• TASK: In the text about faith below, which verse is quoted to define faith?

Dear Cell, last Friday we talked about our super-sense, the far sightedness of faith. As scientists fall back on science to discover the complexities of this cosmos (many, many universes), we Christians fall back on faith to discover the simplicity of the Creator of this cosmos. Needless to say, our faith has been a target of atheistic mockery because faith to them is an unfounded feeling, based on nothing the eyes can see, and as empty as the vacuum of space.
But let’s not be so quick to cast judgment on either side. As Christians, we have to accept that atheists have a point. Our faith is based on feeling, unsubstantiated by science and unrepeatable in scientific experiments. Hebrews 11:1 already put that definition beyond dispute when it says, “Now faith is the substance of things hoped for, the evidence of things not seen.” So, if you are looking for God to manifest himself to you in all His splendor and glory in the sky just above you on a particular date and for a particular time, before you commit to believe, then Christianity is not for you. You would do better worshipping gravity since, thanks to Newton, we know it exists, we can measure its strength and we can base all things in motion on it.
Anna recounted a joke about a class being challenged by their teacher to prove the existence of God. “Where is God?” the teacher taunted the class. “Show him to me to see.” A student then jumped out and said, “So, you must see to believe?” The teacher replied, “yes”. The student then smiled and said, “Teacher, have you seen your brain?” Well, this joke, which is faintly funny, would not be applicable today because the brain appears in all science textbooks. We can even describe our brain and name the various sections. Even preschoolers can tell you what a brain looks like since they are basically all alike. Some can go further and tell you that the brain is as soft as tofu, literally. So, the teacher in the above example, if she was given a chance to reply, would say, “Yes, I have seen my brain. Now, show me your God?”
If the atheist is honest enough and is willing to suspend judgment, he would have to accept that the brain doesn’t define you – the whole you, that is. The brain is a mystery. How it works is a mystery. How you, with all your eccentricities, emotions and creativity, emerge from the soft tofu we call brain is also a mystery. Neuroscientists conveniently define the mind as what the brain does. They say the mind emerges from the brain through complex neural connectivity. And this explains the mind as the seat of your personality and as the center of who you really are, which encompasses all your feelings, memories and future aspirations.

• EXCERPTED RECORDS:
Al 9.234 6.217 -9.302
Al 6.118 9.273 -9.332
Al 9.231 12.29 -9.254
Al 12.378 15.285 -9.303
Al 6.264 3.067 -9.236
Al 12.32 9.276 -9.238
Al 0.453 9.234 -8.992
Sb 4.629 7.663 -7.786
Sb 7.68 4.74 -7.705
Sb 10.782 7.728 -7.703
Sb 7.655 10.778 -7.717
Sb 13.91 10.791 -7.706
Sb 10.792 13.821 -7.715
Al 2.828 9.232 -6.615
Al 9.53 3.271 -6.452
Al 9.253 9.29 -6.171
Al 12.332 12.292 -6.152
Al 6.117 6.201 -6.108
Al 9.222 15.329 -6.148
Sb 4.596 4.617 -4.586
Sb 7.699 7.756 -4.617
Sb 10.795 10.782 -4.574
Al 9.192 6.197 -3.041

A periodic cell (Al27OSb26, charge -2, net moment 1 μB), relaxed in HSE06:
54
Lattice="9.2372 0 -9.2372 0 9.2372 -9.2372 9.2372 9.2372 0" pbc="T T T"
Al 12.078 12.312 -18.032
Sb 13.895 13.868 -16.855
Sb 16.917 16.824 -16.917
O 11.069 11.611 -16.654
Al 11.42 9.729 -16.286
Al 9.688 12.306 -15.64
Al 6.253 9.236 -15.379
Al 9.238 6.118 -15.31
Al 15.341 12.233 -15.282
Al 12.391 15.454 -15.321
Sb 13.661 10.573 -14.054
Sb 10.813 7.841 -14.028
Sb 7.871 10.863 -13.985
Sb 16.962 13.765 -13.784
Sb 10.857 13.866 -13.819
Sb 13.939 16.992 -13.773
Al 12.249 6.211 -12.381
Al 9.257 9.22 -12.378
Al 15.361 9.322 -12.353
Al 12.431 12.234 -12.373
Al 6.202 6.112 -12.271
Al 9.246 3.002 -12.183
Al 3.095 9.233 -12.222
Sb 7.701 7.742 -10.771
Sb 13.845 7.704 -10.818
Sb 10.797 10.776 -10.806
Sb 7.684 13.81 -10.792
Sb 10.795 16.821 -10.795
Sb 10.814 4.588 -10.691
Sb 13.927 13.764 -10.749
Sb 17.082 10.575 -10.629
Sb 4.49 10.861 -10.604
Al 6.292 3.002 -9.228
Al 3.165 6.119 -9.236
Al 9.232 6.171 -9.24
Al 6.097 9.223 -9.215
Al 12.332 9.239 -9.239
Al 9.249 12.289 -9.228
Al 0.301 9.077 -8.938
Sb 7.785 4.584 -7.658
Sb 10.803 7.697 -7.673
Sb 4.443 7.849 -7.659
Sb 7.673 10.776 -7.678
Sb 13.904 10.758 -7.686
Sb 10.786 13.849 -7.689
Al 6.091 6.212 -6.223
Al 12.323 12.288 -6.152
Al 9.238 9.238 -6.142
Sb 4.607 4.633 -4.629
Sb 7.659 7.704 -4.63
Sb 10.79 10.758 -4.569
Al 6.133 3.033 -3.104
Al 9.204 6.129 -3.115
Al 6.124 6.131 -0.036

A periodic cell (Al27OSb26, charge -3), relaxed in HSE06:
54
Lattice="9.2372 0 -9.2372 0 9.2372 -9.2372 9.2372 9.2372 0" pbc="T T T"
Al 12.084 12.313 -18.052
Sb 13.899 13.867 -16.868
Sb 16.924 16.836 -16.925
O 11.054 11.669 -16.682
Al 11.414 9.807 -16.286
Al 9.682 12.297 -15.639
Al 6.26 9.232 -15.375
Al 9.243 6.137 -15.298
Al 15.319 12.215 -15.279
Al 12.391 15.438 -15.321
Sb 13.635 10.523 -14.079
Sb 10.852 7.849 -14.027
Sb 7.876 10.867 -13.981
Sb 16.96 13.754 -13.794
Sb 10.845 13.863 -13.816
Sb 13.94 16.983 -13.773
Al 12.229 6.204 -12.381
Al 9.265 9.204 -12.387
Al 15.36 9.358 -12.354
Al 12.433 12.216 -12.393
Al 6.202 6.097 -12.269
Al 6.127 12.242 -12.346
Al 9.236 2.994 -12.171
Al 3.097 9.226 -12.216
Sb 7.702 7.733 -10.768
Sb 13.847 7.706 -10.83
Sb 10.794 10.774 -10.805
Sb 7.675 13.814 -10.801
Sb 10.785 16.829 -10.79
Sb 10.821 4.576 -10.69
Sb 13.917 13.752 -10.748
Sb 17.094 10.547 -10.618
Sb 4.492 10.863 -10.6
Al 6.306 2.995 -9.236
Al 3.177 6.14 -9.23
Al 9.233 6.151 -9.236
Al 6.088 9.208 -9.206
Al 12.337 9.233 -9.243
Al 9.247 12.301 -9.23
Al 0.33 9.115 -8.912
Sb 10.804 7.692 -7.673
Sb 7.673 10.775 -7.68
Sb 13.907 10.758 -7.686
Sb 10.788 13.86 -7.688
Sb 7.789 4.57 -7.644
Sb 4.439 7.863 -7.62
Al 6.089 6.207 -6.241
Al 9.235 9.232 -6.138
Al 12.326 12.294 -6.149
Sb 4.61 4.635 -4.623
Sb 7.647 7.706 -4.629
Sb 10.79 10.758 -4.567
Al 9.208 6.139 -3.117
Al 6.127 6.144 -0.03

A periodic cell (Al27OSb26, charge +1), relaxed in DD-RSH-CAM:
54
Lattice="9.2372 0 -9.2372 0 9.2372 -9.2372 9.2372 9.2372 0" pbc="T T T"
Al 15.406 15.411 -18.408
O 10.772 10.792 -17.868
Sb 13.687 13.695 -17.066
Sb 17.124 17.131 -17.036
Sb 16.912 13.901 -13.951
Sb 13.896 16.92 -13.957
Sb 10.753 7.652 -13.805
Sb 7.656 10.753 -13.794
Sb 13.929 10.846 -13.795
Sb 10.842 13.935 -13.782
Al 18.442 12.375 -12.398
Al 15.409 15.416 -12.37
Al 9.274 9.263 -12.271
Al 12.321 12.317 -12.257
Al 12.347 6.119 -12.242
Al 15.461 9.236 -12.246
Al 6.12 12.347 -12.236
Al 9.236 15.466 -12.24
Sb 10.749 4.573 -10.774
Sb 7.698 7.705 -10.795
Sb 4.564 10.751 -10.771
Sb 17.009 10.834 -10.772
Sb 13.887 13.896 -10.787
Sb 10.832 17.02 -10.773
Sb 13.882 7.702 -10.744
Sb 10.794 10.791 -10.731
Sb 7.7 13.888 -10.738
Al 9.269 6.185 -9.268
Al 6.183 9.273 -9.265
Al 15.391 12.301 -9.267
Al 12.296 15.396 -9.266
Al 9.633 0.403 -9.242
Al 12.339 9.235 -9.214
Al 9.238 12.335 -9.217
Sb 7.676 4.659 -7.749
Sb 4.653 7.682 -7.746
Sb 10.782 7.704 -7.696
Sb 7.699 10.788 -7.696
Sb 13.871 10.799 -7.697
Sb 10.792 13.875 -7.698
Al 3.086 3.089 -6.159
Al 12.353 6.123 -6.237
Al 15.45 9.235 -6.233
Al 9.254 9.258 -6.164
Al 6.122 12.363 -6.242
Al 9.223 15.447 -6.236
Al 6.17 6.172 -6.118
Al 8.933 3.429 -5.812
Al 3.421 8.936 -5.812
Sb 4.623 4.623 -4.605
Sb 7.721 7.724 -4.609
Sb 10.787 10.795 -4.626
Al 12.372 9.208 -3.168
Al 2.681 2.689 -0.016

A periodic cell (Al27OSb26, net moment 1 μB), relaxed in DD-RSH-CAM:
54
Lattice="9.2372 0 -9.2372 0 9.2372 -9.2372 9.2372 9.2372 0" pbc="T T T"
Al 12.042 11.821 -18.206
O 11.151 10.357 -17.32
Sb 13.727 13.721 -16.987
Sb 17.087 17.064 -16.946
Al 9.237 6.165 -15.392
Al 6.196 9.252 -15.408
Al 15.357 12.318 -15.407
Al 12.318 15.362 -15.414
Sb 10.792 7.826 -14.007
Sb 13.73 10.736 -14.007
Sb 16.949 13.823 -13.874
Sb 13.894 16.905 -13.903
Sb 7.635 10.82 -13.792
Sb 10.761 13.939 -13.778
Al 9.25 9.25 -12.354
Al 12.316 12.296 -12.359
Al 12.364 18.446 -12.355
Al 9.249 3.085 -12.281
Al 12.263 6.195 -12.292
Al 15.378 9.29 -12.297
Al 15.42 15.369 -12.342
Sb 7.744 7.667 -10.815
Sb 13.844 7.721 -10.765
Sb 10.776 10.786 -10.787
Sb 13.892 13.806 -10.812
Sb 17.087 10.743 -10.65
Sb 4.567 10.753 -10.72
Sb 7.677 13.893 -10.716
Sb 10.835 16.982 -10.732
Sb 10.824 4.485 -10.647
Al 6.201 9.207 -9.28
Al 12.357 15.346 -9.274
Al 6.201 3.059 -9.233
Al 9.255 6.127 -9.236
Al 15.373 6.195 -9.185
Al 12.305 9.252 -9.225
Al 9.239 12.314 -9.228
Al 0.48 9.46 -8.987
Sb 4.574 7.747 -7.75
Sb 7.625 4.697 -7.677
Sb 10.775 7.694 -7.694
Sb 7.684 10.778 -7.703
Sb 13.864 10.787 -7.694
Sb 10.784 13.866 -7.702
Al 2.818 9.464 -6.646
Al 9.246 9.257 -6.164
Al 12.31 12.316 -6.155
Al 6.078 6.247 -6.104
Al 9.115 3.234 -6.029
Sb 4.56 4.657 -4.593
Sb 7.683 7.759 -4.6
Sb 10.784 10.777 -4.601
Al 6.079 3.151 -2.997
Al 9.188 6.246 -2.996

A periodic cell (Al27OSb26, charge -1), relaxed in DD-RSH-CAM:
54
Lattice="9.2372 0 -9.2372 0 9.2372 -9.2372 9.2372 9.2372 0" pbc="T T T"
Al 15.354 15.38 -18.441
Al 11.547 11.868 -17.712
O 11.076 10.025 -17.238
Sb 13.676 13.754 -17.018
Sb 17.043 16.967 -16.944
Al 6.28 9.298 -15.396
Al 15.305 12.337 -15.443
Al 12.384 15.446 -15.399
Sb 13.712 10.685 -14.054
Sb 10.781 7.728 -13.967
Sb 7.837 10.964 -13.999
Sb 16.926 13.773 -13.855
Sb 13.936 17.001 -13.875
Sb 10.787 13.973 -13.839
Al 9.237 9.301 -12.441
Al 12.318 12.298 -12.424
Al 15.43 15.388 -12.353
Al 12.28 6.148 -12.274
Al 3.175 9.272 -12.278
Al 15.392 9.289 -12.308
Al 6.102 12.284 -12.262
Al 9.282 3.108 -12.23
Sb 7.712 7.769 -10.863
Sb 13.927 13.762 -10.851
Sb 13.854 7.72 -10.774
Sb 10.786 10.788 -10.83
Sb 7.666 13.852 -10.756
Sb 10.862 16.902 -10.79
Sb 10.851 4.528 -10.6
Sb 17.135 10.694 -10.63
Sb 4.404 10.909 -10.564
Al 9.235 6.216 -9.305
Al 6.117 9.274 -9.333
Al 9.23 12.289 -9.253
Al 12.379 15.284 -9.304
Al 6.266 3.065 -9.237
Al 12.32 9.276 -9.239
Al 0.457 9.238 -8.987
Sb 4.628 7.665 -7.786
Sb 7.681 4.74 -7.705
Sb 10.783 7.727 -7.703
Sb 7.653 10.778 -7.716
Sb 13.91 10.791 -7.707
Sb 10.792 13.821 -7.715
Al 2.823 9.236 -6.62
Al 9.528 3.265 -6.45
Al 9.254 9.291 -6.171
Al 12.331 12.292 -6.152
Al 6.116 6.202 -6.107
Al 9.221 15.329 -6.147
Sb 4.595 4.617 -4.585
Sb 7.698 7.758 -4.617
Sb 10.795 10.782 -4.571
Al 9.191 6.198 -3.04

A periodic cell (Al27OSb26, charge -2, net moment 1 μB), relaxed in DD-RSH-CAM:
54
Lattice="9.2372 0 -9.2372 0 9.2372 -9.2372 9.2372 9.2372 0" pbc="T T T"
Al 12.074 12.307 -18.026
Sb 13.895 13.866 -16.856
Sb 16.918 16.826 -16.918
O 11.07 11.605 -16.653
Al 11.421 9.731 -16.285
Al 9.694 12.301 -15.643
Al 6.255 9.238 -15.377
Al 9.239 6.119 -15.309
Al 15.338 12.231 -15.28
Al 12.392 15.454 -15.32
Sb 13.653 10.564 -14.061
Sb 10.819 7.848 -14.032
Sb 7.875 10.869 -13.988
Sb 16.962 13.763 -13.784
Sb 10.856 13.865 -13.819
Sb 13.94 16.994 -13.772
Al 12.247 6.211 -12.383
Al 9.257 9.222 -12.381
Al 15.359 9.324 -12.355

• WRITTEN RESPONSE: Hebrews 11:1.